Yeah, agreed. My preference would be to change later, once things settle 
down.

As I see, the only thing close to an ABI is the debugfs "flags" code, 
but that's debugfs, so not stable.

> 
>>
>> Signed-off-by: John Garry <john.garry@huawei.com>
>> ---
>>   block/blk-mq-sched.c   | 77 ++++++++++++++++++++-----------------
>>   block/blk-mq-tag.c     | 65 ++++++++++++-------------------
>>   block/blk-mq-tag.h     |  4 +-
>>   block/blk-mq.c         | 86 +++++++++++++++++++++++++-----------------
>>   block/blk-mq.h         |  8 ++--
>>   include/linux/blk-mq.h | 13 +++----
>>   include/linux/blkdev.h |  3 +-
>>   7 files changed, 131 insertions(+), 125 deletions(-)
>>
>> diff --git a/block/blk-mq-sched.c b/block/blk-mq-sched.c

...

>> +
>>   static int blk_mq_init_sched_shared_sbitmap(struct request_queue *queue)
>>   {
>>   	struct blk_mq_tag_set *set = queue->tag_set;
>> -	int alloc_policy = BLK_MQ_FLAG_TO_ALLOC_POLICY(set->flags);
>> -	struct blk_mq_hw_ctx *hctx;
>> -	int ret, i;
>> +	struct blk_mq_tags *tags;
>> +	int ret;
>>   
>>   	/*
>>   	 * Set initial depth at max so that we don't need to reallocate for
>>   	 * updating nr_requests.
>>   	 */
>> -	ret = blk_mq_init_bitmaps(&queue->sched_bitmap_tags,
>> -				  &queue->sched_breserved_tags,
>> -				  MAX_SCHED_RQ, set->reserved_tags,
>> -				  set->numa_node, alloc_policy);
>> -	if (ret)
>> -		return ret;
>> +	tags = queue->shared_sbitmap_tags = blk_mq_alloc_rq_map(set, 0,
>> +					  set->queue_depth,
>> +					  set->reserved_tags);
>> +	if (!queue->shared_sbitmap_tags)
>> +		return -ENOMEM;
>>   
>> -	queue_for_each_hw_ctx(queue, hctx, i) {
>> -		hctx->sched_tags->bitmap_tags =
>> -					&queue->sched_bitmap_tags;
>> -		hctx->sched_tags->breserved_tags =
>> -					&queue->sched_breserved_tags;
>> +	ret = blk_mq_alloc_rqs(set, tags, 0, set->queue_depth);
>> +	if (ret) {
>> +		blk_mq_exit_sched_shared_sbitmap(queue);
>> +		return ret;
> 
> There are two such patterns for allocate rq map and request pool
> together, please put them into one helper(such as blk_mq_alloc_map_and_rqs)
> which can return the allocated tags and handle failure inline.
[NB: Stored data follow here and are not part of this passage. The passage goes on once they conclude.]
Relaxed structures from a DFT study of Bi on Si's site at the Lomer edge dislocation in Si (Fd-3m)

They can include metastable forms and reference structures, such as a clean host or a free molecule. Learned potentials proposed many of the starting structures, and made any amorphous part.

The defect in the dipole's cell (BiSi559, net moment 1 μB), relaxed in r2SCAN:
560
Lattice="19.118 -19.3038 -1.9265 19.1181 19.3038 1.9234 0 0 15.3992" pbc="T T T"
Si 19.202 -17.248 0
Si 21.218 -15.867 -0.001
Si 17.392 -15.842 -0.001
Si 15.892 -11.682 -0.001
Si 19.627 -11.743 -0.002
Si 23.47 -11.735 -0.002
Si 12.126 -11.554 -0.001
Si 21.551 -10.35 -0.001
Si 25.452 -10.372 -0.001
Si 10.194 -10.29 0
Si 14.05 -10.292 -0.002
Si 17.783 -10.321 -0.001
Si 8.276 -6.471 0
Si 12.117 -6.471 -0.001
Si 15.827 -6.309 -0.001
Si 19.528 -6.197 0
Si 23.38 -6.191 0.012
Si 31.313 -6.072 0.018
Si 27.358 -6.039 -0.008
Si 10.196 -5.237 -0.001
Si 6.494 -5.022 0
Si 13.899 -5.022 -0.001
Si 17.578 -4.814 -0.001
Si 21.392 -4.809 0.001
Si 25.269 -4.773 0.022
Si 33.357 -4.747 0.004
Si 29.368 -4.624 0.034
Si 9.005 -1.244 -0.001
Si 11.386 -1.244 0
Si 5.415 -0.765 0.001
Si 14.973 -0.763 0
Si 1.546 -0.708 0.001
Si 18.834 -0.704 0.001
Si 22.69 -0.662 0.009
Si 35.914 -0.665 0
Si 31.977 -0.543 0.008
Si 26.576 -0.394 0.196
Si 18.852 -18.592 1.924
Si 17.579 -14.486 1.924
Si 21.397 -14.496 1.924
Si 19.532 -13.109 1.924
Si 23.398 -13.137 1.923
Si 15.825 -12.994 1.924
Si 10.195 -9.009 1.924
Si 14.052 -9.007 1.922
Si 17.782 -8.986 1.924
Si 21.545 -8.967 1.928
Si 25.452 -8.938 1.923
Si 29.316 -8.932 1.924
Si 8.263 -7.745 1.925
Si 12.127 -7.745 1.924
Si 15.895 -7.621 1.923
Si 19.627 -7.565 1.925
Si 23.463 -7.587 1.934
Si 27.38 -7.483 1.923
Si 10.196 -3.992 1.924
Si 6.586 -3.721 1.925
Si 13.807 -3.72 1.925
Si 17.389 -3.459 1.924
Si 21.208 -3.438 1.925
Si 25.148 -3.343 1.925
Si 33.473 -3.344 1.926
Si 29.323 -3.108 1.923
Si 8.508 -2.477 1.924
Si 11.885 -2.477 1.925
Si 4.989 -2.098 1.925
Si 15.403 -2.096 1.924
Si 19.195 -2.047 1.924
Si 23.044 -2.017 1.928
Si 35.576 -2.019 1.924
Si 31.578 -1.897 1.927
Si 7.942 1.895 1.925
Si 12.448 1.896 1.925
Si 3.941 2.022 1.925
Si 16.444 2.025 1.926
Si 20.295 2.059 1.927
Si 34.523 2.102 1.925
Si 27.621 2.514 1.942
Si 30.997 2.477 1.924
Si 10.195 3.11 1.925
Si 6.046 3.342 1.925
Si 14.341 3.345 1.926
Si 18.282 3.443 1.926
Si 22.086 3.489 1.936
Si 25.684 3.734 1.927
Si 32.921 3.721 1.923
Si 29.321 4.01 1.931
Si 8.26 7.481 1.925
Si 12.132 7.481 1.925
Si 16.037 7.568 1.925
Si 19.873 7.57 1.925
Si 23.609 7.629 1.925
Si 27.379 7.75 1.924
Si 10.197 8.924 1.925
Si 14.06 8.929 1.926
Si 17.952 8.96 1.925
Si 21.72 8.989 1.924
Si 25.455 9.013 1.924
Si 23.685 12.995 1.924
Si 16.125 13.131 1.928
Si 19.983 13.109 1.925
Si 18.122 14.497 1.925
Si 21.934 14.489 1.924
Si 27.04 -1.892 1.968
Si 24.063 2.133 1.952
Si 19.2 -17.249 3.849
Si 21.218 -15.867 3.848
Si 17.39 -15.843 3.848
Si 15.893 -11.682 3.849
Si 23.471 -11.734 3.848
Si 12.132 -11.546 3.849
Si 25.453 -10.371 3.849
Si 10.195 -10.289 3.85
Si 14.055 -10.287 3.849
Si 17.783 -10.321 3.849
Si 8.275 -6.471 3.85
Si 12.117 -6.471 3.849
Si 15.828 -6.309 3.849
Si 19.529 -6.196 3.849
Si 23.393 -6.17 3.849
Si 27.35 -6.034 3.846
Si 31.278 -6.038 3.848
Si 10.196 -5.237 3.849
Si 6.492 -5.022 3.85
Si 13.9 -5.022 3.849
Si 17.58 -4.815 3.849
Si 21.394 -4.809 3.849
Si 25.286 -4.743 3.848
Si 33.339 -4.741 3.849
Si 29.315 -4.574 3.848
Si 9.006 -1.244 3.849
Si 11.387 -1.244 3.85
Si 14.977 -0.763 3.849
Si 18.843 -0.705 3.849
Si 35.906 -0.665 3.848
Si 31.962 -0.542 3.85
Si 7.548 0.545 3.85
Si 12.844 0.546 3.849
Si 3.606 0.668 3.85
Si 16.783 0.671 3.849
Si 20.652 0.714 3.849
Si 34.098 0.767 3.848
Si 28.116 1.249 3.848
Si 30.498 1.244 3.849
Si 6.172 4.74 3.85
Si 33.015 5.024 3.848
Si 27.389 6.476 3.849
Si 21.724 10.324 3.849
Si 25.458 10.297 3.848
Si 19.88 11.743 3.85
Si 23.614 11.684 3.849
Si 22.121 15.845 3.849
Si 18.297 15.868 3.85
Si 20.313 17.252 3.849
Si 19.626 -11.745 3.85
Si 21.549 -10.354 3.852
Si 5.414 -0.765 3.85
Si 1.543 -0.709 3.85
Si 22.71 -0.663 3.851
Si 26.648 -0.534 3.872
Si 24.513 0.773 3.854
Si 10.195 4.571 3.85
Si 14.215 4.742 3.851
Si 18.104 4.812 3.851
Si 21.909 4.837 3.858
Si 25.6 5.033 3.852
Si 29.317 5.252 3.855
Si 8.234 6.034 3.85
Si 12.156 6.035 3.851
Si 16.107 6.168 3.851
Si 19.961 6.209 3.854
Si 23.672 6.319 3.851
Si 31.238 6.481 3.851
Si 17.957 10.349 3.851
Si 14.07 10.353 3.858
Si 16.041 11.731 3.853
Si 12.149 11.796 3.865
Si 18.852 -18.592 5.773
Si 17.578 -14.488 5.773
Si 21.397 -14.497 5.773
Si 19.529 -13.113 5.773
Si 23.399 -13.137 5.772
Si 15.825 -12.995 5.774
Si 10.195 -9.009 5.775
Si 14.052 -9.006 5.775
Si 17.783 -8.985 5.774
Si 21.551 -8.958 5.773
Si 25.451 -8.935 5.773
Si 29.313 -8.927 5.773
Si 8.263 -7.745 5.775
Si 12.127 -7.745 5.774
Si 15.896 -7.621 5.775
Si 19.627 -7.564 5.773
Si 23.469 -7.572 5.773
Si 27.377 -7.483 5.773
Si 10.196 -3.991 5.774
Si 6.585 -3.721 5.774
Si 13.808 -3.72 5.774
Si 17.391 -3.458 5.773
Si 21.213 -3.437 5.773
Si 25.157 -3.342 5.772
Si 33.465 -3.342 5.773
Si 29.314 -3.11 5.773
Si 8.507 -2.477 5.774
Si 11.885 -2.478 5.774
Si 4.988 -2.098 5.775
Si 15.404 -2.096 5.774
Si 19.197 -2.049 5.774
Si 23.052 -2.019 5.773
Si 35.571 -2.02 5.772
Si 27.053 -1.894 5.774
Si 31.569 -1.895 5.773
Si 7.942 1.895 5.774
Si 12.45 1.895 5.774
Si 3.94 2.021 5.775
Si 16.447 2.024 5.774
Si 20.3 2.056 5.773
Si 24.088 2.109 5.774
Si 34.52 2.101 5.772
Si 27.618 2.485 5.771
Si 30.998 2.478 5.773
Si 10.196 3.109 5.774
Si 6.046 3.342 5.774
Si 14.342 3.345 5.775
Si 18.287 3.44 5.773
Si 22.102 3.472 5.774
Si 25.693 3.725 5.773
Si 32.921 3.722 5.772
Si 29.311 3.996 5.773
Si 8.259 7.481 5.776
Si 12.131 7.482 5.776
Si 16.038 7.566 5.778
Si 19.869 7.576 5.775
Si 23.609 7.632 5.773
Si 27.379 7.753 5.773
Si 10.195 8.925 5.776
Si 14.062 8.926 5.78
Si 17.948 8.963 5.776
Si 21.719 8.991 5.774
Si 25.455 9.015 5.774
Si 23.682 12.996 5.773
Si 16.113 13.137 5.775
Si 19.978 13.111 5.774
Si 18.113 14.498 5.774
Si 21.93 14.489 5.774
Si 19.202 -17.248 7.697
Si 21.218 -15.867 7.697
Si 17.391 -15.843 7.698
Si 15.892 -11.682 7.699
Si 19.625 -11.745 7.696
Si 23.471 -11.734 7.697
Si 12.126 -11.554 7.699
Si 21.548 -10.354 7.694
Si 25.453 -10.371 7.697
Si 10.194 -10.29 7.699
Si 14.05 -10.292 7.699
Si 17.782 -10.322 7.699
Si 8.275 -6.47 7.7
Si 12.117 -6.47 7.699
Si 15.828 -6.308 7.699
Si 19.53 -6.196 7.698
Si 23.393 -6.17 7.697
Si 27.35 -6.033 7.699
Si 31.278 -6.038 7.698
Si 10.196 -5.237 7.699
Si 6.492 -5.021 7.699
Si 13.9 -5.021 7.699
Si 17.58 -4.814 7.699
Si 21.394 -4.809 7.697
Si 25.286 -4.743 7.697
Si 33.339 -4.741 7.696
Si 29.315 -4.574 7.698
Si 9.006 -1.244 7.699
Si 11.387 -1.244 7.699
Si 5.413 -0.765 7.7
Si 14.977 -0.763 7.698
Si 1.543 -0.709 7.699
Si 18.843 -0.705 7.698
Si 22.71 -0.663 7.695
Si 35.906 -0.665 7.696
Si 26.648 -0.533 7.676
Si 31.962 -0.542 7.695
Si 7.548 0.545 7.699
Si 12.844 0.546 7.699
Si 3.606 0.668 7.7
Si 16.783 0.672 7.698
Si 20.652 0.714 7.697
Si 24.513 0.774 7.693
Si 34.098 0.767 7.696
Si 28.116 1.249 7.696
Si 30.499 1.244 7.697
Si 10.195 4.57 7.699
Si 6.172 4.739 7.699
Si 14.215 4.741 7.699
Si 18.107 4.808 7.698
Si 21.91 4.836 7.69
Si 25.601 5.033 7.694
Si 33.014 5.023 7.697
Si 29.317 5.252 7.69
Si 8.234 6.032 7.699
Si 12.155 6.034 7.699
Si 16.11 6.163 7.699
Si 19.962 6.208 7.695
Si 23.672 6.318 7.695
Si 27.389 6.476 7.697
Si 31.238 6.481 7.694
Si 21.722 10.325 7.699
Si 25.457 10.298 7.699
Si 14.058 10.367 7.699
Si 17.953 10.351 7.7
Si 16.036 11.735 7.7
Si 19.877 11.744 7.699
Si 23.613 11.684 7.698
Si 12.132 11.819 7.7
Si 22.12 15.845 7.699
Si 18.293 15.869 7.699
Si 20.31 17.251 7.698
Si 18.856 -18.591 9.622
Si 17.578 -14.487 9.623
Si 21.396 -14.497 9.623
Si 19.531 -13.11 9.623
Si 23.398 -13.137 9.622
Si 15.824 -12.995 9.624
Si 10.195 -9.01 9.624
Si 14.051 -9.008 9.623
Si 17.782 -8.986 9.623
Si 21.545 -8.966 9.618
Si 25.452 -8.938 9.622
Si 29.316 -8.932 9.621
Si 8.263 -7.746 9.624
Si 12.127 -7.746 9.623
Si 15.895 -7.622 9.623
Si 19.626 -7.565 9.622
Si 23.463 -7.587 9.612
Si 27.38 -7.483 9.622
Si 10.196 -3.991 9.624
Si 6.586 -3.721 9.624
Si 13.807 -3.72 9.624
Si 17.389 -3.458 9.623
Si 21.208 -3.438 9.621
Si 25.147 -3.342 9.619
Si 33.473 -3.344 9.62
Si 29.323 -3.108 9.623
Si 8.507 -2.477 9.623
Si 11.885 -2.477 9.624
Si 4.989 -2.097 9.625
Si 15.403 -2.095 9.623
Si 19.195 -2.047 9.623
Si 23.043 -2.016 9.618
Si 35.576 -2.019 9.621
Si 27.04 -1.893 9.579
Si 31.578 -1.896 9.618
Si 7.942 1.895 9.624
Si 12.448 1.895 9.624
Si 3.941 2.021 9.624
Si 16.444 2.025 9.622
Si 20.295 2.058 9.621
Si 24.064 2.132 9.596
Si 34.523 2.102 9.62
Si 27.621 2.514 9.601
Si 30.997 2.477 9.622
Si 10.195 3.109 9.624
Si 6.046 3.342 9.624
Si 14.341 3.345 9.623
Si 18.283 3.441 9.623
Si 22.087 3.488 9.613
Si 25.684 3.734 9.619
Si 32.921 3.721 9.622
Si 29.321 4.01 9.614
Si 8.259 7.481 9.623
Si 12.131 7.481 9.623
Si 16.039 7.565 9.62
Si 19.874 7.569 9.622
Si 23.609 7.628 9.621
Si 27.379 7.75 9.622
Si 10.195 8.925 9.623
Si 14.063 8.925 9.618
Si 17.952 8.959 9.622
Si 21.72 8.988 9.622
Si 25.455 9.012 9.623
Si 23.682 12.996 9.623
Si 16.113 13.137 9.624
Si 19.978 13.111 9.624
Si 18.114 14.498 9.623
Si 21.93 14.489 9.624
Si 26.576 -0.395 11.351
Si 19.2 -17.248 11.548
Si 21.218 -15.867 11.548
Si 17.39 -15.843 11.548
Si 15.892 -11.682 11.549
Si 19.627 -11.743 11.548
Si 23.47 -11.735 11.547
Si 12.127 -11.553 11.549
Si 21.551 -10.351 11.547
Si 25.452 -10.372 11.547
Si 10.193 -10.29 11.549
Si 14.051 -10.292 11.548
Si 17.783 -10.321 11.549
Si 8.276 -6.472 11.549
Si 12.117 -6.471 11.548
Si 15.827 -6.309 11.548
Si 19.528 -6.197 11.547
Si 23.38 -6.191 11.534
Si 31.313 -6.071 11.528
Si 10.196 -5.237 11.549
Si 6.494 -5.022 11.549
Si 13.899 -5.022 11.548
Si 17.578 -4.815 11.548
Si 21.391 -4.809 11.545
Si 25.27 -4.773 11.522
Si 33.358 -4.747 11.541
Si 29.368 -4.624 11.511
Si 9.005 -1.244 11.548
Si 11.387 -1.244 11.549
Si 5.415 -0.765 11.549
Si 14.974 -0.763 11.548
Si 1.546 -0.708 11.549
Si 18.834 -0.703 11.546
Si 22.69 -0.662 11.538
Si 35.914 -0.665 11.544
Si 31.977 -0.544 11.538
Si 7.549 0.545 11.549
Si 12.842 0.546 11.549
Si 3.608 0.669 11.549
Si 16.778 0.673 11.547
Si 20.642 0.716 11.546
Si 24.457 0.816 11.518
Si 34.105 0.769 11.545
Si 30.502 1.238 11.547
Si 28.119 1.292 11.527
Si 10.195 4.571 11.549
Si 6.172 4.74 11.549
Si 14.216 4.741 11.549
Si 18.105 4.81 11.548
Si 21.913 4.83 11.547
Si 25.599 5.032 11.546
Si 33.012 5.022 11.548
Si 29.31 5.242 11.548
Si 8.234 6.034 11.548
Si 12.156 6.034 11.548
Si 16.107 6.167 11.548
Si 19.965 6.204 11.548
Si 23.671 6.318 11.547
Si 27.387 6.475 11.547
Si 31.232 6.475 11.548
Si 17.958 10.347 11.547
Si 21.725 10.322 11.547
Si 25.458 10.296 11.548
Si 14.07 10.352 11.541
Si 16.042 11.73 11.545
Si 19.881 11.742 11.547
Si 23.614 11.683 11.547
Si 12.149 11.795 11.534
Si 22.121 15.845 11.548
Si 18.297 15.868 11.548
Si 20.313 17.252 11.548
Si 27.358 -6.039 11.553
Si 18.856 -18.591 13.474
Si 17.578 -14.487 13.473
Si 21.396 -14.497 13.473
Si 19.531 -13.11 13.473
Si 23.398 -13.137 13.472
Si 15.824 -12.995 13.473
Si 10.195 -9.01 13.474
Si 14.051 -9.008 13.473
Si 17.783 -8.985 13.473
Si 21.55 -8.96 13.472
Si 25.45 -8.939 13.472
Si 29.318 -8.933 13.472
Si 8.263 -7.746 13.474
Si 12.127 -7.746 13.473
Si 15.895 -7.621 13.473
Si 19.628 -7.563 13.473
Si 23.469 -7.575 13.472
Si 27.381 -7.491 13.473
Si 10.196 -3.992 13.474
Si 6.589 -3.722 13.474
Si 13.803 -3.721 13.473
Si 17.377 -3.46 13.473
Si 24.952 -3.47 13.472
Si 21.178 -3.443 13.473
Si 33.542 -3.362 13.472
Si 29.637 -3.292 13.473
Si 8.509 -2.477 13.473
Si 11.883 -2.477 13.474
Si 4.995 -2.097 13.475
Si 15.395 -2.096 13.473
Si 19.175 -2.044 13.473
Si 22.993 -2.007 13.473
Si 35.613 -2.021 13.472
Bi 27.122 -1.91 13.474
Si 31.687 -1.904 13.473
Si 7.942 1.895 13.474
Si 12.448 1.896 13.474
Si 3.94 2.022 13.474
Si 16.445 2.024 13.473
Si 20.297 2.057 13.473
Si 24.079 2.12 13.474
Si 34.52 2.101 13.472
Si 27.606 2.487 13.471
Si 30.992 2.475 13.472
Si 10.195 3.111 13.474
Si 6.046 3.342 13.474
Si 14.341 3.345 13.474
Si 18.284 3.442 13.474
Si 22.095 3.478 13.474
Si 25.686 3.733 13.473
Si 32.917 3.719 13.472
Si 29.305 3.994 13.472
Si 8.26 7.481 13.474
Si 12.132 7.481 13.473
Si 16.038 7.568 13.474
Si 19.873 7.569 13.473
Si 23.609 7.629 13.473
Si 27.379 7.749 13.473
Si 10.197 8.924 13.473
Si 14.061 8.929 13.473
Si 17.952 8.96 13.473
Si 21.72 8.989 13.473
Si 25.455 9.013 13.473
Si 23.685 12.995 13.472
Si 16.126 13.13 13.47
Si 19.984 13.108 13.472
Si 18.122 14.497 13.472
Si 21.934 14.489 13.473
Si 7.549 0.545 15.399
Si 12.841 0.546 15.399
Si 3.608 0.669 15.4
Si 16.778 0.673 15.4
Si 20.641 0.717 15.4
Si 24.457 0.816 15.429
Si 34.106 0.769 15.399
Si 30.502 1.238 15.398
Si 28.12 1.292 15.415
Si 10.195 4.571 15.399
Si 6.172 4.74 15.399
Si 14.216 4.741 15.399
Si 18.106 4.81 15.399
Si 21.914 4.831 15.4
Si 25.599 5.032 15.399
Si 33.012 5.022 15.397
Si 29.31 5.243 15.397
Si 8.234 6.034 15.399
Si 12.156 6.035 15.399
Si 16.108 6.167 15.4
Si 19.965 6.205 15.399
Si 23.672 6.318 15.398
Si 27.388 6.475 15.398
Si 31.232 6.475 15.396
Si 17.957 10.349 15.399
Si 21.724 10.323 15.398
Si 25.457 10.296 15.398
Si 14.065 10.361 15.399
Si 16.041 11.733 15.399
Si 19.88 11.744 15.399
Si 23.614 11.683 15.398
Si 12.142 11.809 15.399
Si 22.131 15.844 15.398
Si 18.323 15.863 15.398
Si 20.326 17.252 15.398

Also we may
> convert current users into this helper.

I'll have a look, but I will mention about "free" helper below

> 
>>   	}
>>   
>>   	blk_mq_tag_update_sched_shared_sbitmap(queue);
>> @@ -580,12 +589,6 @@ static int blk_mq_init_sched_shared_sbitmap(struct request_queue *queue)
>>   	return 0;
>>   }
>>   
>> -static void blk_mq_exit_sched_shared_sbitmap(struct request_queue *queue)
>> -{
>> -	sbitmap_queue_free(&queue->sched_bitmap_tags);
>> -	sbitmap_queue_free(&queue->sched_breserved_tags);
>> -}
>> -

...

>>   
>> -void blk_mq_free_tags(struct blk_mq_tags *tags, unsigned int flags)
>> +void blk_mq_free_tags(struct blk_mq_tags *tags)
>>   {
>> -	if (!blk_mq_is_sbitmap_shared(flags)) {
>> -		sbitmap_queue_free(tags->bitmap_tags);
>> -		sbitmap_queue_free(tags->breserved_tags);
>> -	}
>> +	sbitmap_queue_free(tags->bitmap_tags);
>> +	sbitmap_queue_free(tags->breserved_tags);
>>   	kfree(tags);
>>   }
>>   
>> @@ -604,18 +580,25 @@ int blk_mq_tag_update_depth(struct blk_mq_hw_ctx *hctx,
>>   		if (tdepth > MAX_SCHED_RQ)
>>   			return -EINVAL;
>>   
>> +		if (blk_mq_is_sbitmap_shared(set->flags)) {
>> +			/* No point in allowing this to happen */
>> +			if (tdepth > set->queue_depth)
>> +				return -EINVAL;
>> +			return 0;
>> +		}
> 
> The above looks wrong, it isn't unusual to see small queue depth
> hardware meantime we often have scheduler queue depth of 2 * set->queue_depth.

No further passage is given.